Whatever the case, those people should be aware that the AirPods Max represent terrible value if your main goal is to get an intelligent balance between comfort, sound, longevity, ANC, and style. They’re too heavy to be comfortable, they don’t fold or have a reasonable case to protect them when you’re travelling, and a lot of their sonic advantages are going to be lost on you if you’re mostly using them on the go.
Is there an audience for AirPods Max? Well…yes.
If you’re the kind of person who actually makes time for focused listening, who knows you’ll be using them mostly at home, who needs the convenience of wireless, who will eventually make use of Spatial Audio a lot, who tends to take listening breaks every hour or so to avoid fatigue, and who’s willing to pay a lot of money to own a single pair of headphones that can cover almost any ground, the AirPods Max may well be the best choice on the market right now.
But if comfort, portability, and practicality are your priorities, then the competing headphones from Sony, Sennheiser, and Bose are a much wiser purchase at a much lower price point.

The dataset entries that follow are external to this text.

Simulation summary

a-InZnO (In:Zn = 1:3), O atom (neighbours Zn at 1.95 Å (which has 4 O), Zn at 2.00 Å (4 O), Zn at 2.02 Å (4 O), Zn at 2.12 Å (3 O); 3.7 Å from the defect) at an O vacancy (charge 0; the missing O was bonded to 2 In and 2 Zn; nearest metals In at 1.4 Å, Zn at 2.1 Å, In at 2.7 Å, Zn at 3.2 Å and Zn at 3.3 Å) by r2SCAN with a full core hole (remark: such values missed their lab check; a learned potential made the glass; includes a lasting rearrangement of the glass) => defect-induced shift of the same atom's O K-edge onset -0.04 eV, O K-edge XAS spectral centroid relative to that of the same atom in the absence of the defect -0.14 eV
amorphous In-Ga oxide (In:Ga = 3:1), O atom (neighbours Ga at 1.89 Å (which has 5 O), In at 2.16 Å (5 O), In at 2.22 Å (6 O), In at 2.25 Å (5 O); 3.89 Å from the defect) at an O vacancy (charge +2; the missing O was bonded to 1 In and 2 Ga; nearest metals Ga at 2.1 Å, In at 2.3 Å, Ga at 2.8 Å, In at 3.4 Å and Ga at 3.4 Å) by LAK with a full core hole on r2SCAN geometries (remark: such values missed their lab check; a learned potential made the glass; includes a lasting rearrangement of the glass) => defect-induced shift of the same atom's O K-edge onset -0.14 eV, O K-edge XAS spectral centroid relative to that of the same atom in the absence of the defect -0.24 eV
a-InGaZnO<sub>4</sub> model prepared by cooling at 3 K/ps, O atom (of a hydroxyl; neighbours Ga at 1.87 Å (which has 4 O), Zn at 2.00 Å (4 O); H at 0.989 Å; 0.99 Å from the defect) at interstitial H (charge +1; as a hydroxyl; nearest metals Ga at 2.3 Å, Zn at 2.4 Å, Zn at 2.5 Å, Ga at 2.6 Å and Zn at 3.2 Å) by r2SCAN with a full core hole (remark: such values missed their lab check; a learned potential made the glass) => defect-induced shift of the same atom's O K-edge onset 1.29 eV, O K-edge XAS spectral centroid relative to that of the same atom in the absence of the defect 1.11 eV
amorphous In-Ga-Zn oxide (In:Ga:Zn = 3:1:2), O atom (of a hydroxyl; neighbours In at 2.21 Å (which has 6 O), In at 2.21 Å (5 O), In at 2.21 Å (6 O); H at 0.999 Å; 1.0 Å from the defect) at interstitial H (charge +1; as a hydroxyl; nearest metals Ga at 2.4 Å, In at 2.6 Å, In at 2.6 Å, Zn at 2.7 Å and In at 2.8 Å) by r2SCAN with half a core hole (remark: such values missed their lab check; a learned potential made the glass) => defect-induced shift of the same atom's O K-edge onset 2.20 eV, O K-edge XAS spectral centroid relative to that of the same atom in the absence of the defect 1.67 eV
amorphous In-Ga-Zn-O (In:Ga:Zn = 4:1:1), O atom (of a hydroxyl; neighbours In at 2.20 Å (which has 6 O), Zn at 2.23 Å (4 O), In at 2.33 Å (6 O); H at 0.974 Å; 0.97 Å from the defect) at interstitial H (charge +1; as a hydroxyl; nearest metals In at 2.6 Å, Zn at 2.6 Å, In at 2.7 Å, In at 2.8 Å and Ga at 3.2 Å) by r2SCAN with a full core hole (remark: such values missed their lab check; a learned potential made the glass) => defect-induced shift of the same atom's O K-edge onset 2.03 eV, O K-edge XAS spectral centroid relative to that of the same atom in the absence of the defect 0.81 eV
amorphous In-Ga-Zn-O (In:Ga:Zn = 10:1:1), O atom (neighbours In at 2.08 Å (which has 6 O), In at 2.18 Å (6 O), In at 2.26 Å (6 O), In at 2.63 Å (5 O); 2.6 Å from the defect) at an O vacancy (charge 0; the missing O was bonded to 2 In and 1 Zn; nearest metals In at 1.7 Å, In at 1.9 Å, Zn at 2.1 Å, In at 3.4 Å and In at 3.5 Å) by LAK with a full core hole on r2SCAN geometries (remark: such values missed their lab check; a learned potential made the glass; it may ionize in a larger cell) => defect-induced shift of the same atom's O K-edge onset -0.18 eV, O K-edge XAS spectral centroid relative to that of the same atom in the absence of the defect -0.08 eV
amorphous In-Zn oxide (In:Zn = 1:1), O atom (neighbours Zn at 2.06 Å (which has 4 O), Zn at 2.07 Å (5 O), In at 2.07 Å (5 O), In at 2.19 Å (5 O); 2.52 Å from the defect) at an O vacancy (charge +2; the missing O was bonded to 3 In and 1 Zn; nearest metals Zn at 2.1 Å, In at 2.4 Å, In at 2.6 Å, In at 2.7 Å and Zn at 2.8 Å) by r2SCAN with a full core hole (remark: such values missed their lab check; a learned potential made the glass) => defect-induced shift of the same atom's O K-edge onset -0.38 eV, O K-edge XAS spectral centroid relative to that of the same atom in the absence of the defect -0.12 eV
amorphous In-Ga-Zn-O (In:Ga:Zn = 4:2:3), O atom (neighbours In at 2.01 Å (which has 4 O), In at 2.17 Å (6 O), In at 2.30 Å (6 O), Zn at 2.32 Å (5 O); 2.28 Å from the defect) at an O vacancy (charge +2; the missing O was bonded to 2 In and 1 Zn; nearest metals Zn at 2.0 Å, In at 2.4 Å, In at 2.6 Å, In at 3.1 Å and Zn at 3.1 Å) by r2SCAN with a full core hole (remark: such values missed their lab check; a learned potential made the glass) => defect-induced shift of the same atom's O K-edge onset -0.67 eV, O K-edge XAS spectral centroid relative to that of the same atom in the absence of the defect 0.10 eV
amorphous In-Ga-Zn-O (In:Ga:Zn = 1:1:4), O atom (neighbours Ga at 1.86 Å (which has 4 O), Zn at 1.94 Å (4 O), In at 2.21 Å (5 O); 2.61 Å from the defect) at an O vacancy (charge +2; the missing O was bonded to 2 In and 2 Zn; nearest metals Zn at 2.4 Å, In at 2.4 Å, In at 2.4 Å, Zn at 2.9 Å and Zn at 3.4 Å) by r2SCAN with a full core hole (remark: such values missed their lab check; a learned potential made the glass) => defect-induced shift of the same atom's O K-edge onset -0.32 eV, O K-edge XAS spectral centroid relative to that of the same atom in the absence of the defect -0.21 eV
amorphous In-Ga-Zn oxide (In:Ga:Zn = 5:1:3), O atom (neighbours Zn at 2.05 Å (which has 4 O), In at 2.15 Å (6 O), In at 2.21 Å (5 O), In at 2.27 Å (6 O); 2.4 Å from the defect) at an O vacancy (charge +2; the missing O was bonded to 4 In; nearest metals In at 2.2 Å, In at 2.4 Å, In at 2.4 Å, In at 2.4 Å and Zn at 3.6 Å) by r2SCAN with half a core hole (remark: such values missed their lab check; a learned potential made the glass) => defect-induced shift of the same atom's O K-edge onset 0.12 eV, O K-edge XAS spectral centroid relative to that of the same atom in the absence of the defect -0.36 eV
am-In<sub>2</sub>O<sub>3</sub>, O atom (neighbours In at 2.13 Å (which has 5 O), In at 2.15 Å (6 O), In at 2.51 Å (6 O), In at 2.54 Å (6 O); 1.97 Å from the defect) at an O vacancy (charge +2; the missing O was bonded to 4 In; nearest metals In at 2.0 Å, In at 2.4 Å, In at 2.5 Å, In at 2.7 Å and In at 3.2 Å) by LAK with a full core hole on r2SCAN geometries (remark: such values missed their lab check; a learned potential made the glass; includes a lasting rearrangement of the glass) => defect-induced shift of the same atom's O K-edge onset -0.04 eV, O K-edge XAS spectral centroid relative to that of the same atom in the absence of the defect -0.54 eV
amorphous In-Ga-Zn oxide (In:Ga:Zn = 5:1:6), O atom (neighbours In at 2.12 Å (which has 4 O), In at 2.19 Å (5 O), In at 2.26 Å (4 O), In at 2.46 Å (5 O); 2.33 Å from the defect) at an O vacancy (charge 0; the missing O was bonded to 4 In; nearest metals In at 1.5 Å, In at 2.1 Å, In at 2.2 Å, In at 2.6 Å and Zn at 3.7 Å) by r2SCAN with half a core hole (remark: such values missed their lab check; a learned potential made the glass) => defect-induced shift of the same atom's O K-edge onset -0.26 eV, O K-edge XAS spectral centroid relative to that of the same atom in the absence of the defect -0.06 eV
amorphous In-Ga-Zn-O (In:Ga:Zn = 2:1:2), O atom (of a hydroxyl; neighbours Zn at 2.09 Å (which has 4 O), In at 2.19 Å (6 O), In at 2.20 Å (6 O); H at 0.998 Å; 1.0 Å from the defect) at interstitial H (charge +1; as a hydroxyl; nearest metals In at 2.6 Å, Zn at 2.7 Å, In at 2.7 Å, In at 2.7 Å and In at 2.8 Å) by LAK with a full core hole on r2SCAN geometries (remark: such values missed their lab check; a learned potential made the glass) => defect-induced shift of the same atom's O K-edge onset 2.35 eV, O K-edge XAS spectral centroid relative to that of the same atom in the absence of the defect 1.28 eV
am-Ga<sub>2</sub>O<sub>3</sub>, O atom (neighbours Ga at 1.95 Å (which has 3 O), Ga at 1.97 Å (5 O), Ga at 2.00 Å (4 O), Ga at 2.10 Å (5 O); 2.22 Å from the defect) at an O vacancy (charge 0; the missing O was bonded to 3 Ga; nearest metals Ga at 1.6 Å, Ga at 1.6 Å, Ga at 1.9 Å, Ga at 3.4 Å and Ga at 3.5 Å) by r2SCAN with half a core hole (remark: such values missed their lab check; a learned potential made the glass) => defect-induced shift of the same atom's O K-edge onset -1.16 eV, O K-edge XAS spectral centroid relative to that of the same atom in the absence of the defect -0.49 eV
amorphous In-Ga-Zn-O (In:Ga:Zn = 1:2:1), O atom (neighbours Ga at 1.81 Å (which has 4 O), In at 2.10 Å (5 O), In at 2.19 Å (6 O); 2.87 Å from the defect) at an O vacancy (charge +2; the missing O was bonded to 1 In, 1 Ga and 1 Zn; nearest metals Zn at 2.1 Å, Ga at 2.7 Å, In at 2.9 Å, Zn at 3.4 Å and Ga at 3.5 Å) by r2SCAN with a full core hole (remark: such values missed their lab check; a learned potential made the glass; includes a lasting rearrangement of the glass) => defect-induced shift of the same atom's O K-edge onset -0.24 eV, O K-edge XAS spectral centroid relative to that of the same atom in the absence of the defect -0.09 eV
amorphous In-Ga-Zn-O (In:Ga:Zn = 2:1:1), O atom (neighbours Ga at 1.86 Å (which has 5 O), Zn at 1.87 Å (4 O), In at 2.05 Å (5 O); 2.51 Å from the defect) at an O vacancy (charge +2; the missing O was bonded to 2 In and 2 Zn; nearest metals Zn at 2.2 Å, Zn at 2.4 Å, In at 2.5 Å, In at 2.7 Å and Ga at 2.9 Å) by LAK with a full core hole on r2SCAN geometries (remark: such values missed their lab check; a learned potential made the glass; includes a lasting rearrangement of the glass) => defect-induced shift of the same atom's O K-edge onset 0.34 eV, O K-edge XAS spectral centroid relative to that of the same atom in the absence of the defect 0.28 eV
amorphous In-Ga-Zn-O (In:Ga:Zn = 1:3:2), O atom (of a hydroxyl; neighbours Ga at 1.89 Å (which has 4 O), Zn at 2.10 Å (4 O); H at 0.970 Å; 0.97 Å from the defect) at interstitial H (charge +1; as a hydroxyl; nearest metals Ga at 2.3 Å, Zn at 2.4 Å, Ga at 3.3 Å, Zn at 3.3 Å and Zn at 3.4 Å) by r2SCAN with half a core hole (remark: such values missed their lab check; a learned potential made the glass) => defect-induced shift of the same atom's O K-edge onset 2.12 eV, O K-edge XAS spectral centroid relative to that of the same atom in the absence of the defect 1.11 eV
a-InGaO (In:Ga = 1:1), O atom (neighbours Ga at 1.87 Å (which has 5 O), Ga at 1.89 Å (5 O), In at 2.07 Å (5 O); 3.64 Å from the defect) at an O vacancy (charge +2; the missing O was bonded to 3 In; nearest metals In at 1.9 Å, In at 2.3 Å, In at 2.4 Å, In at 3.1 Å and Ga at 3.2 Å) by r2SCAN with half a core hole (remark: such values missed their lab check; a learned potential made the glass) => defect-induced shift of the same atom's O K-edge onset -1.09 eV, O K-edge XAS spectral centroid relative to that of the same atom in the absence of the defect 0.23 eV
amorphous In-Ga-Zn oxide (In:Ga:Zn = 1:1:2), O atom (neighbours Zn at 1.83 Å (which has 3 O), Ga at 1.85 Å (4 O), Zn at 1.95 Å (5 O); 3.48 Å from the defect) at an O vacancy (charge +2; the missing O was bonded to 1 Ga and 2 Zn; nearest metals Zn at 2.4 Å, Zn at 2.5 Å, Ga at 3.0 Å, Zn at 3.6 Å and Zn at 3.6 Å) by LAK with a full core hole on r2SCAN geometries (remark: such values missed their lab check; a learned potential made the glass) => defect-induced shift of the same atom's O K-edge onset -0.54 eV, O K-edge XAS spectral centroid relative to that of the same atom in the absence of the defect 0.17 eV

Similarly, if sound quality eclipses all other criteria for you and you don’t care about wireless use, then you’re looking at the wrong category of product altogether; you’ll want to head over to the headphones subreddit or one of the many friendly audiophile forums out there and ask for some advice on how to get started. Ironically, you’ll end up paying less money than either of the two groups above—at least at first.
So there you have it. I hate these stupid headphones because so much of their physical design is flawed…but they sound so wonderful that I can’t help but smile whenever I listen to things through them. At least until my head starts hurting.
I’ll spare you, but there are many other aspects that I could spend another thousand words on: the microphone quality, Headphone Accommodations, headband fragility, battery replacement, third party accessory potential, etc…I have a lot to say about the AirPods Max because they inspire passion.
They frustrate me because you can tell that these could have been disruptively perfect. If Apple had made them lighter, chosen better materials, made them fold properly, given them a useable case, included the damn 3.5mm audio cable—even if they’d kept the price—the AirPods Max would be an easy recommendation.
As it is though, I have no idea who I would recommend these to. I think anyone—even audiophiles—should find a way to audition them just for fun. But actually dropping this much money to own a pair? I don’t know.
As for me, I bought them because I had to know what the company’s first true foray into this category would look like. Now I know. And the intelligent, wise, and financially savvy side of me should hastily pack them up and give them back…before the other side of me gets lost in the music again.